APPLY WHAT YOU READ →
**a)** Answer these questions from the passage on political power.
(i) From what field does the passage say it takes its analogy?
(ii) What does the passage say has become very widespread in use?
(iii) What did the professor say after the third person's answer?
**b)** List the three students' answers to the professor's question in the passage on political power, in the order in which they were given.

SELECTED PASSAGE →
If you are reading this, you are probably not typical yourself. You at least have significant disagreements with mainstream discourse, if not outright contempt for those who rule and their system. So we are obviously not addressing questions that most, even Left, people usually talk about. But, to use a physical science analogy, how many people can describe accurately, let alone lead others, to make breakthroughs in the hard sciences? Precious few at the start of something new and important. Lasers, for example, have become very widespread in their use, but how many people were working on lasers ‘ development before a laser was even considered as useful?

This came to mind by someone telling me a short anecdote about how she and two other students addressed that question when another professor asked the class “What is political power?” The first person said it meant you complete control. No, he said, that’s not quite right. The second student said it means you have others that you influence. No, that’s not quite it either. The third person, remembering what I said in lecture, “It’s getting your way, even against resistance.” The professor said, “That is exactly it.”

RECORDED INFORMATION →
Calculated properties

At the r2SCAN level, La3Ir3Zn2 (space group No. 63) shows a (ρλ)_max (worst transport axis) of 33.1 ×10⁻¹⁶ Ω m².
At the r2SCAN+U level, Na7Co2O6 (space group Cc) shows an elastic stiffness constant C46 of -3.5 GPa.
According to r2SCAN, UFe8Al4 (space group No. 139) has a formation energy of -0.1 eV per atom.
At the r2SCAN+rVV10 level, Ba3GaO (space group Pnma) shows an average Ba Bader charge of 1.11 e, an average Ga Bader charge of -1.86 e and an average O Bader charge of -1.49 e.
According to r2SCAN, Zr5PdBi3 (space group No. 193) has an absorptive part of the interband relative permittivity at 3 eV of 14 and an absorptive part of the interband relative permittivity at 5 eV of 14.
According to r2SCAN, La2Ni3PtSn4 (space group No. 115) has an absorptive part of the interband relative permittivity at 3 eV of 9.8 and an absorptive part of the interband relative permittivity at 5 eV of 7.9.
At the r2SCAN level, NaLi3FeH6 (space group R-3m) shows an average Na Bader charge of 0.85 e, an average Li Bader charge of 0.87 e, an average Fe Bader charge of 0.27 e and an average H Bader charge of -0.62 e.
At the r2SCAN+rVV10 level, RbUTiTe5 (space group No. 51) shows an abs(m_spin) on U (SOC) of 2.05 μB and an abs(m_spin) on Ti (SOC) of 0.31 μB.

--

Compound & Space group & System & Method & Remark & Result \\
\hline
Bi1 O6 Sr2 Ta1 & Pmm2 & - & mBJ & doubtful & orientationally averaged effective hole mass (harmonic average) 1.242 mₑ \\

LIST OF ANSWERS →
**a)**
(i) Physical science
(ii) Lasers
(iii) "That is exactly it."

**b)**
- Complete control
- You have others that you influence
- Getting your way, even against resistance